The Court cautioned that even in cases where it had invalidated solicitation bans, the outcome might have been different had the ban been more narrowly tailored. ”In all such cases, we have been careful to acknowledge that unwilling listeners may be protected when within their own homes. In Schneider, for example, in striking down a complete ban on handbilling, we spoke of a right to distribute literature only ‘ to one willing to receive it.’ Similarly, when we invalidated a ban on door-to-door solicitation in Martin, we did so on the basis that the ’home owner could protect himself from such intrusion by an appropriate sign ” that he is unwilling to be disturbed.”‘ … We have ’never intimated that the visitor could insert a foot in the door and insist on a hearing.’ … There simply is no right to force speech into the home of an unwilling listener. ” Id.

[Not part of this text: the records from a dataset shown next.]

Monoclinic Sr2Pt6Sn from first principles

This crystal was modelled from Sr2Pd6Sn (C2/m) by replacing Pd by Ni, then replacing Ni by Pt.

We optimised the atoms and lattice with plane-wave r2SCAN, keeping the symmetry. For comparison we relaxed it with the hybrid HSE06, PBEsol and the machine-learned potential PET-OMat-S.

Computing times, on virtual CPUs of a shared AMD EPYC server
Method | k-points | One run
r2SCAN | 7×7×5 | 2.2 min on 1 CPU
PBEsol | 7×7×5 | 72 s on 1 CPU
r2SCAN (second run) | 7×7×5 | 2.9 min on 2 CPUs
HSE06 | 7×7×5 | 2.9 min on 8 CPUs
PET-OMat-S | n/a | under 1 s on 1 CPU
One run is the wall time to compute the 9-atom cell from scratch, at fixed geometry with those k-points, plus any analysis of its bands, orbitals and charges, which differs between methods.

HSE06 tends to make a metal's bands too wide and its moments too large, so a GGA is often nearer to measurement. The density of states is a broadened average over interpolated bands, and can be 20% or more from the value at the Fermi level itself.

data_Sr2Pt6Sn
_symmetry_space_group_name_H-M 'C2/m'
_symmetry_Int_Tables_number 12
_cell_length_a 9.908
_cell_length_b 5.746
_cell_length_c 6.496
_cell_angle_alpha 90
_cell_angle_beta 103.61
_cell_angle_gamma 90
loop_
_atom_site_label
_atom_site_fract_x
_atom_site_fract_y
_atom_site_fract_z
Sr1 0.3578 0 0.1516
Pt1 0.1148 0 0.6714
Pt2 0.1406 0.262 0.3222
Sn1 0 0 0

Property | Method and value
Formation energy (eV/atom) | r2SCAN gives −0.712, HSE06 gives −0.738, PBEsol gives −0.615, PET-OMat-S gives −0.639
Volume per atom (Å³) | r2SCAN gives 19.97, HSE06 gives 19.92, PBEsol gives 19.52, PET-OMat-S gives 20.46
Bulk modulus (GPa) | PET-OMat-S gives 118
Density of states at E_F (states/eV per atom) | r2SCAN gives 0.36, HSE06 gives 0.28, PBEsol gives 0.40
Highest phonon at Γ (cm⁻¹) | PBEsol gives 230, PET-OMat-S gives 215

It has no band gap in r2SCAN, and the states at the Fermi level are mainly Pt d. It has none in HSE06 either.

At 0 K, PBEsol finds no imaginary vibration at the zone centre.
Monoclinic TaNb3C2N2 from first principles

The starting structure is that of NbN (P6_3mc), with 1/2 of the N replaced by C and 1/4 of the Nb replaced by Ta in one ordered arrangement.

Method
The geometry is from LDA (VASP, 520 eV cutoff) under symmetry constraints. Values from the machine-learned potential PET-OMat-S follow a separate relaxation.

Computing times, on virtual CPUs of a shared server
Method | k-points | One run
LDA (VASP) | 10×7×10 | 3.3 min on 6 CPUs
PET-OMat-S | n/a | under 1 s on 1 CPU
One run is the wall time to compute the 8-atom cell from scratch, at fixed geometry with those k-points, plus any analysis of its bands, orbitals and charges, which differs between methods.

The density of states is a broadened average over interpolated bands, and can be 20% or more from the value at the Fermi level itself. The formation energy's elemental references include diamond-cubic C. The k-mesh alone can make changes of about 3% in the density of states, so its trend here is hardly resolved.

Properties
Property | LDA | PET-OMat-S
Formation energy (eV/atom) | −0.911 | −0.712
Volume per atom (Å³) | 12.38 | 13.05
Bulk modulus (GPa) | n/a | 233
Density of states at E_F (states/eV per atom) | 0.43 | n/a

It has no band gap in LDA, and the states at the Fermi level are mainly Nb d.

Stability
At 0 K, PET-OMat-S finds no imaginary vibration in a supercell of 64 atoms.

Structure
data_TaNb3C2N2
_symmetry_space_group_name_H-M 'Cm'
_symmetry_Int_Tables_number 8
_cell_length_a 10.737
_cell_length_b 3.607
_cell_length_c 6.305
_cell_angle_alpha 90
_cell_angle_beta 125.81
_cell_angle_gamma 90
loop_
_atom_site_label
_atom_site_fract_x
_atom_site_fract_y
_atom_site_fract_z
C1 0.7787 0 0.115
C2 0.528 0 0.1892
N1 0.278 0 0.6106
N2 0.0307 0 0.7009
Nb1 0.5314 0 0.8599
Nb2 0.0262 0 0.3658
Nb3 0.7757 0 0.4465
Ta1 0.2813 0 0.942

Crystal record: Na3MnO4 (I-42m)

This crystal was modelled from K3MnO4 (I-42m) by replacing K by Na.

HSE06: hybrid DFT (VASP), gave the structure
r2SCAN: meta-GGA DFT (VASP), relaxed for itself
PBEsol+U: plane-wave DFT (VASP; U = 4 eV on Mn d), at the HSE06 geometry

Computing times, on virtual CPUs of a shared AMD EPYC server
Method | k-points | One run
HSE06 (VASP) | 3×3×3 | 6.9 min on 16 CPUs
r2SCAN (VASP) | 6×6×6 | 4.7 min on 2 CPUs
PBEsol+U (VASP) | 6×6×6 | 3.8 min on 1 CPU
TM (VASP) | 6×6×6 | 5 min on 2 CPUs
DD-RSH-CAM (VASP) | 3×3×3 | 13 min on 8 CPUs
One run is the wall time to compute the 8-atom cell from scratch, at fixed geometry with those k-points, plus any analysis of its bands, orbitals and charges, which differs between methods. One run of DD-RSH-CAM (VASP) leaves out the run for its permittivity. Semilocal runs correct the energies, forces and stresses of HSE06 (VASP) for a coarse k-mesh, and a single run's time leaves them out.

A machine-learned potential finds that this structure, once disturbed, distorts and gains at least 28 meV per atom. The formation energy's elemental references include antiferromagnetic fcc Mn. The HSE06 k-mesh is coarse, which can put its gap about 0.05 eV off. The spins were started parallel, and another order may lie lower.

data_Na3MnO4
_symmetry_space_group_name_H-M 'I-42m'
_symmetry_Int_Tables_number 121
_cell_length_a 5.798
_cell_length_b 5.798
_cell_length_c 6.548
_cell_angle_alpha 90
_cell_angle_beta 90
_cell_angle_gamma 90
loop_
_atom_site_label
_atom_site_fract_x
_atom_site_fract_y
_atom_site_fract_z
O1 0.1692 0.1692 0.3535
Na1 0 0 0
Na2 0 0.5 0.25
Mn1 0 0 0.5

Band gap (eV): HSE06 gives 3.59, r2SCAN gives 1.85, PBEsol+U gives 1.92
Formation energy (eV/atom): HSE06 gives −1.554, r2SCAN gives −1.846
Spin moment per atom (μB): HSE06 gives 0.25, r2SCAN gives 0.25, PBEsol+U gives 0.25
Volume per atom (Å³): HSE06 gives 13.76, r2SCAN gives 13.41

In HSE06 the valence edge is mainly O p and Mn d. The hybrid DD-RSH-CAM in the program VASP disagrees on the band gap, giving 5.87 eV. PBEsol in the program GPAW disagrees on the band gap, giving 0.92 eV. PBEsol+DMFT in the program w2dynamics has no result, as its self-consistent loop didn't settle.

At 0 K, the machine-learned potential SevenNet-0+D3(BJ) finds a vibration that is very soft or unstable.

The court in Jobe upheld a ban on placing leaflets on car windshields, as the court found that the ordinance did not regulate a public forum, and was a content-neutral restriction on the time, place and manner of speech since the regulation was narrowly tailored to address problems of littering, visual blight, and unauthorized use of private property, and left open ample alternative avenues for distributing leaflets in an inexpensive manner, such as face-to-face on a public street and door-to-door in a neighborhood. Jobe, 409 F.3d at 267-75.
As you can see, the analysis required is necessarily case-specific. However, as demonstrated by the above cases, if there is such a law in the city where you are attempting to distribute your fliers, the law must be narrowly tailored to serve some significant governmental interest, as well as offer ample alternatives for distributing your advertisements to willing recipients.